There may be at least one relay. The at least one relay (and the transceivers or transmitters associated with the well or at the surface) may be operable to transmit a signal for at least 200 meters through the well. One or more relays may be configured to transmit for over 300 meters, or over 400 meters.
For acoustic communication there may be more than five, or more than ten relays, depending on the depth of the well and the position of well apparatus.
Generally, less relays are required for EM communications. For example, there may be only a single relay. Optionally therefore, an EM relay (and the transceivers or transmitters associated with the well or at the surface) may be configured to transmit for over 500 meters, or over 1000 meters.
The transmission may be more inhibited in some areas of the well, for example when transmitting across a packer. In this case, the relayed signal may travel a shorter distance. However, where a plurality of acoustic relays are provided, preferably at least three are operable to transmit a signal for at least 200 meters through the well.
For inductively coupled tubulars, a relay may also be provided, for example every 300-500 meters in the well.
The relays may keep at least a proportion of the data for later retrieval in a suitable memory means.
Taking these factors into account, and also the nature of the well, the relays can therefore be spaced apart accordingly in the well.
The control signals may cause, in effect, immediate activation, or may be configured to activate the well apparatus after a time delay, and/or if other conditions are present such as a particular pressure change.
At least one of the primary and secondary fluid flow control devices, and/or one or more of the sensors, is normally electrically powered, typically by a downhole power source. At least one of the primary and secondary control devices and/or one or more of the sensors may be battery powered. At least one of a transmitter, receiver or transceiver attached to one or more of the first, second and third casing strings, a well internal tubular, a production tubing, a completion tubing, and a drill pipe is normally battery powered.
The well apparatus may comprise at least one battery optionally a rechargeable battery. Each device/element of the well apparatus may have its own battery, optionally a rechargeable battery. The battery may be at least one of a high temperature battery, a lithium battery, a lithium oxyhalide battery, a lithium thionyl chloride battery, a lithium sulphuryl chloride battery, a lithium carbon-monofluoride battery, a lithium manganese dioxide battery, a lithium ion battery, a lithium alloy battery, a sodium battery, and a sodium alloy battery. High temperature batteries are those operable above 85° C. and sometimes above 100° C. The battery system may include a first battery and further reserve batteries which are enabled after an extended time in the well. Reserve batteries may comprise a battery where the electrolyte is retained in a reservoir and is combined with the anode and/or cathode when a voltage or usage threshold on the active battery is reached.
The battery and optionally elements of control electronics may be replaceable without removing tubulars. They may be replaced by, for example, using wireline or coiled tubing. The battery may be situated in a side pocket.
The battery typically powers components of the well apparatus, for example a multi-purpose controller, a monitoring mechanism and a transceiver. Often a separate battery is provided for each powered component.

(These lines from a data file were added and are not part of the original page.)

DFT results

Compound & Space group & Method & E_form [eV/atom] \\
\hline
CoGdSi₃ & Pm3̄m & DFT (r2SCAN) & 0.1 \\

| Crystal | Symmetry | Case | Theory | Surface energy σ [J/m2] |
|---|---|---|---|---|
| orthorhombic Sc2InN3 | Immm, #71 | (001) surface, t_film = 4.8 Å | DFT (PBEsol) | 3.10 |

Pd5Si2Y2 (space group P4/mmm), neutral Y monovacancy (12-fold site), cell size N_atoms = 36; r2SCAN+SOC; density of states within about 0.4 eV of the Fermi level 0.431 states/eV per atom
Br4F2NbRb2 (space group C2/m), (110) slab, 11.9 Å thin film; v2-sregTM (remark: doubtful: a missing or small moment may come from starting with too little spin, or none); work function 4.24 eV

Computed values

According to RPBE ΔSCF on r²SCAN+rVV10 geometries, a C atom (bonded to H and 2 C) of intact adsorbed Pt(MeCp)Me3 on Ru(0001) with one hcp-bound O atom per four top-layer Ru atoms (2×2 periodicity) (adsorbed at an areal density of 0.99/nm²) (remark: its lab check passed, but had no case like this; partly dissociated, with a bond stretched by over 18%) has a core-level C 1s binding energy (from the Fermi level, calibrated to one measured line) of 283.32 eV.

At the r²SCAN ΔSCF on r²SCAN+rVV10 geometries level, a C atom (in C6H20N3Sn, which has no bond to the surface; bonded to 3 H and N; one of 6 alike) of reacted Sn(NMe2)4 (split into C6H20N3Sn (with H2 from the slab, with no bond to the surface) and C2H7N (with H from the slab, with no bond to the surface)) on TiN(111) covered by 2/3 ML O + 1/3 ML OH, both on the N sites that continue the bulk lattice (adsorbed at an areal density of 1.08/nm²) (remark: its lab check passed, but had no case like this; an idealized termination; other products may be lower; the hole is probably overscreened in this small cell) shows a core-level C 1s binding energy (from the Fermi level, calibrated to one measured line) of 286.56 eV.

First-principles data

tetragonal VPt₆Ga (P4/mmm) by r²SCAN => sizes of spin moments (with spin-orbit coupling, V) 1.36 μB
rhombohedral NaCmPo₂ (R-3m) by r2SCAN+rVV10 => sizes of spin moments (with spin-orbit coupling, Cm) 6.72 μB
monoclinic Cs₃Y₂US₆ (C2/m) by r2SCAN+rVV10 => sizes of spin moments (with spin-orbit coupling, U) 2.43 μB, net spin moment (with spin-orbit coupling) 2.86 μB per formula unit
monoclinic Tl₅Rh₂Cl₁₂ (C2/m) by r2SCAN+rVV10 => sizes of spin moments (with spin-orbit coupling, Rh) 0.18 μB
MnRhIr3 (Cm) by r²SCAN => sizes of spin moments (with spin-orbit coupling, Mn) 3.58 μB
tetragonal NiPtTeO₆ (P4₂nm) by r2SCAN+U => sizes of spin moments (with spin-orbit coupling, Ni) 1.68 μB
VAu3 (P4/nmm) by r²SCAN => sizes of spin moments (with spin-orbit coupling, V) 1.90 μB
trigonal CePaCo₂P₂ (P-3m1) by r²SCAN => sizes of spin moments (with spin-orbit coupling, Ce) 0.61 μB, sizes of spin moments (with spin-orbit coupling, Co) 0.46 μB
Ba3Ce2UAs6 (C2/m) by r2SCAN+rVV10 => sizes of spin moments (with spin-orbit coupling, Ce) 0.63 μB, sizes of spin moments (with spin-orbit coupling, U) 1.48 μB
monoclinic K₃Sr₂AmO₆ (C2/m) by r²SCAN => sizes of spin moments (with spin-orbit coupling, Am) 3.86 μB, net spin moment (with spin-orbit coupling) 3.87 μB per formula unit
MnAuZn2 (I-4m2) by r²SCAN => sizes of spin moments (with spin-orbit coupling, Mn) 3.98 μB, net spin moment (with spin-orbit coupling) 4.01 μB per formula unit
rhombohedral K₂RuTe₃O₁₂ (R-3m) by r²SCAN => sizes of spin moments (with spin-orbit coupling, Ru) 1.14 μB
monoclinic VSbO₂ (C2/m) by r2SCAN+U => sizes of spin moments (with spin-orbit coupling, V) 1.69 μB, net spin moment (with spin-orbit coupling) 2.14 μB per formula unit
triclinic Ni₄Pt₂Ge (P1) by r²SCAN => sizes of spin moments (with spin-orbit coupling, Pt) 0.15 μB, net spin moment (with spin-orbit coupling) 2.29 μB per formula unit
cubic Eu₄Bi₃ (I-43d) by r2SCAN+rVV10 => sizes of spin moments (with spin-orbit coupling, Eu) 6.80 μB
tetragonal RaCe₂MnS₅ (I4/mcm) by r²SCAN => sizes of spin moments (with spin-orbit coupling, Ce) 0.98 μB, sizes of spin moments (with spin-orbit coupling, Mn) 4.00 μB, net spin moment (with spin-orbit coupling) 1.98 μB per formula unit
orthorhombic Y₄SnBiN (Cmcm) by r2SCAN+rVV10 => sizes of spin moments (with spin-orbit coupling, Y) 0.13 μB, net spin moment (with spin-orbit coupling) 1.57 μB per formula unit
rhombohedral Hf₂ZrCu₉ (R-3m) by r²SCAN => sizes of spin moments (with spin-orbit coupling, Zr) 0.25 μB, net spin moment (with spin-orbit coupling) 0.84 μB per formula unit
orthorhombic CsCuAm₂Se₄ (Cmcm) by r2SCAN+rVV10 => sizes of spin moments (with spin-orbit coupling, Cu) 0.14 μB, sizes of spin moments (with spin-orbit coupling, Am) 5.85 μB, net spin moment (with spin-orbit coupling) 11.72 μB per formula unit
monoclinic UP₂O₈Cl (C2/m) by r²SCAN => sizes of spin moments (with spin-orbit coupling, U) 0.82 μB
monoclinic CeHfF₇ (P2₁) by r2SCAN+U => sizes of spin moments (with spin-orbit coupling, Ce) 0.93 μB, net spin moment (with spin-orbit coupling) 0.99 μB per formula unit
monoclinic Cs₂Np₂O₇ (C2/m) by r2SCAN+U => sizes of spin moments (with spin-orbit coupling, Np) 0.80 μB
trigonal Ti₄Co₂Pt₃ (P-3m1) by r²SCAN => sizes of spin moments (with spin-orbit coupling, Co) 1.75 μB, net spin moment (with spin-orbit coupling) 3.78 μB per formula unit
triclinic NpH₃CPO₅ (P-1) by r2SCAN+rVV10 => sizes of spin moments (with spin-orbit coupling, Np) 0.69 μB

Calculated properties

compound & symmetry & case & functional & E_C − E_D for Zr (HSE06) [eV] & acceptor transition level of the defect above the valence band maximum (HSE06) [eV] & ionisation energy of the defect's deepest level with respect to the nearer band edge (HSE06) [eV] \\
\hline
SnAs2O5 & Pbcn & Zr on As's site & the study of a defect in HSE06 (with r2SCAN's lattice and size correction) & 0.64 & 1.46 & 0.64 \\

First-principles data

When SiH3(NMe2) adsorbed on bare hexagonal La2O3(0001) (adsorbed without dissociation, 0.83/nm²) is calculated with r2SCAN+rVV10, the closest bonding distance of adsorbate N to surface La is 2.61 Å, the closest bonding distance of adsorbate H to surface La is 2.35 Å, the closest bonding distance of adsorbate Si to surface O is 1.70 Å, the largest adsorption-induced change in Si-N bond length is 0.175 Å and the largest adsorption-induced change in Si-H bond length is 0.133 Å.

## Pb2CdO2Br2 (C2/m)
r2SCAN+rVV10 results
density: 7.46 g/cm³
formation energy with respect to competing phases: -30 meV atom⁻¹
cohesive energy (E_coh): 3.58 eV/atom

## Sr2CuO2Cl (R-3m)
r2SCAN results
density: 3.99 g/cm³
formation energy with respect to competing phases: 0 meV atom⁻¹
cohesive energy (E_coh): 4.78 eV/atom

Mg2Cd8S6Te3Se (Pm) was studied in DFT-PBEsol, where its hole mass (harmonic mean over directions) equals 0.302 m_e and its energy of mixing from MgCd4S3Se2 and MgCd4S3Te2 in the R3m structure equals 5.870 meV/atom.
Within DFT-r2SCAN, BeHgS2 (I-42d) is found to have a hole mass (harmonic mean over directions) of 0.545 m_e.
Within DFT (LDA), CdCu2Ga2S6Zn (P1) is found to have a hole mass (harmonic mean over directions) of 0.274 m_e.
Within r²SCAN+SOC, InAt3 (C2/m) (remark: doubtful) is found to have a hole mass (harmonic mean over directions) of 0.524 m_e.
NaRbSe (P4/nmm) was studied in MGGAC (remark: doubtful), where its hole mass (harmonic mean over directions) equals 1.414 m_e.
Within DFT-r2SCAN, Br2Cl3Cs2In (Fmm2) (remark: doubtful) is found to have a hole mass (harmonic mean over directions) of 2.023 m_e.
ordered Ga0.4Al0.6As (Cm) was studied in DFT-r2SCAN, where its hole mass (harmonic mean over directions) equals 0.212 m_e.
Within r²SCAN+rVV10, a free-standing 2D crystal of HfS4Se2Sn2 (C2/m) (number of layers: 3) is found to have a hole mass (harmonic mean over directions) of 0.256 m_e.
Al2HfMgO6 (R3) was studied in DFT-r2SCAN (remark: doubtful), where its hole mass (harmonic mean over directions) equals 1.141 m_e.
Within DFT-HSE06, F5H3Lu8O8 (R3m) is found to have a hole mass (harmonic mean over directions) of 1.558 m_e and an energy of mixing from LuOF and LuOH in the R-3m structure of 10.22 meV/atom.
ordered Cs2As0.5P2.5 (Cm) was studied in vdW-DF3-opt1, where its hole mass (harmonic mean over directions) equals 0.673 m_e.
Within r²SCAN+rVV10, Cr2Ga2SSe5 (Cm) is found to have a hole mass (harmonic mean over directions) of 0.586 m_e, a largest spin moment on one atom of 3.130 μB and an energy of mixing from CrGaSe3 and CrGaS3 in the Cmc21 structure of 5.095 meV/atom.
Al3GaGe2O10 (Pnn2) was studied in DFT-r2SCAN, where its hole mass (harmonic mean over directions) equals 2.999 m_e, its median energy of the optical transitions equals 12.12 eV and its energy of mixing from Ga2GeO5 and Al2GeO5 in the Pnnm structure equals -0.033 meV/atom.
BaBiO4Sb (C2/m) was studied in MS0, where its hole mass (harmonic mean over directions) equals 1.334 m_e.
Within TM, CdCs2GeTe4 (I-42m) is found to have a hole mass (harmonic mean over directions) of 0.581 m_e.
AuGaTe2 (I-42d) was studied in DFT-HSE06 (remark: doubtful: the gap is so narrow that the bands may be inverted), where its hole mass (harmonic mean over directions) equals 0.062 m_e.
trigonal TiSn2S3Se3 (P3m1), at 0.5 GPa
functional: PBEsol+DMFT
computed energy band gap: 0.37 eV

tetragonal sodium hydrosulfide (I4/m), -1.2% biaxial strain in the (001) plane
functional: PBEsol
lowest optical phonon frequency at Γ (imaginary shown as negative): 42.26 1/cm
average high-frequency dielectric constant: 3.875
static refractive index n(0) averaged over directions: 1.969
refractive index difference n_e − n_o: -0.162

tetragonal SnZnAu2S4 (I-42m), on the lattice of Ag2ZnSnS4
functional: LDA
computed energy band gap: 0.00 eV

trigonal SnPb5S5Te (P3m1), -1% biaxial strain in the (11-20) plane
functional: LDA
density of states within about 0.4 eV of the Fermi energy: 0.071 states/eV per atom

tetragonal Tl2CdCl2 (I4/mmm)
functional: r2SCAN
m_e*: 0.32 mₑ

HgCd2SSe2 (P3m1)
functional: r2SCAN+D3(BJ)+SOC
remark: doubtful: the gap is so narrow that the bands may be inverted
harmonic average of the effective mass of holes over crystal directions: 0.093 mₑ

trigonal Ni2SrAs2 (P-3m1)
functional: AM05
E_f: -0.57 eV atom⁻¹

orthorhombic PbGe (Imm2)
functional: r2SCAN+SOC
density of states within about 0.2 eV of the Fermi energy: 0.120 states/eV per atom

cubic RhPSe (P2_13)
functional: HSE06
average volume per atom: 16.2 Å³/atom

zincblende magnesium selenide (F-43m), +2.25% biaxial strain in the (111) plane, other dimensions held
functional: r2SCAN
lowest optical phonon frequency at Γ (imaginary shown as negative): 254.2 1/cm

rhombohedral cesium hexafluoroosmate(V) (R-3), -1.5% uniaxial strain along [1-100]
functional: HSE06
lattice constant c: 8.285 Å
ρ_calc: 4.660 g/cm3
average nearest-neighbour interatomic distance: 2.038 Å
longest Cs bond length in the first coordination shell: 3.403 Å
average transverse strain: 0.215 %
experiment: unstrained CsOsF6 (R-3): c = 8.12 Å (powder XRD)

cubic InLa7 (Fm-3m), +4.5% uniaxial strain along [110]
functional: LDA
density of states within about 0.2 eV of the Fermi energy: 1.306 states/eV per atom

In alternative embodiments, downhole power generation may be used, for example, by thermoelectric generation.
The well apparatus may comprise a microprocessor. Electronics in the well apparatus, to power various components such as the microprocessor, control and communication systems, and optionally the valve, are preferably low power electronics. Low power electronics can incorporate features such as low voltage microcontrollers, and the use of ‘sleep’ modes where the majority of the electronic systems are powered off and a low frequency oscillator, such as a 10-100 kHz, for example 32 kHz, oscillator used to maintain system timing and ‘wake-up’ functions. Synchronised short range wireless (for example EM in the VLF range) communication techniques can be used between different components of the system to minimize the time that individual components need to be kept ‘awake’, and hence maximise ‘sleep’ time and power saving.
The low power electronics facilitates long term use of various components. The electronics may be configured to be controllable by a control signal up to more than 24 hours after being run into the well, optionally more than 7 days, more than 1 month, or more than 1 year or up to 5 years. It can be configured to remain dormant before and/or after being activated.
It may not be possible to collect downhole data at a surface location, on for example a rig or platform, associated with a blown-out well. A transponder or transponders may therefore be deployed into the sea from a vessel nearby and signals sent to the transponder(s) on or adjacent to a subsea structure of the blown-out well. If for any reason these are damaged or have been destroyed in the blow-out, additional transponders can be retrofitted at any time.
By retrieving data, particularly data from the one or more sensors, the condition of the well may be evaluated and an operator may be able to safely design and/or adapt a method of controlling the well. In addition, density and/or volume of the fluid required to control/kill the well may be more accurately calculated.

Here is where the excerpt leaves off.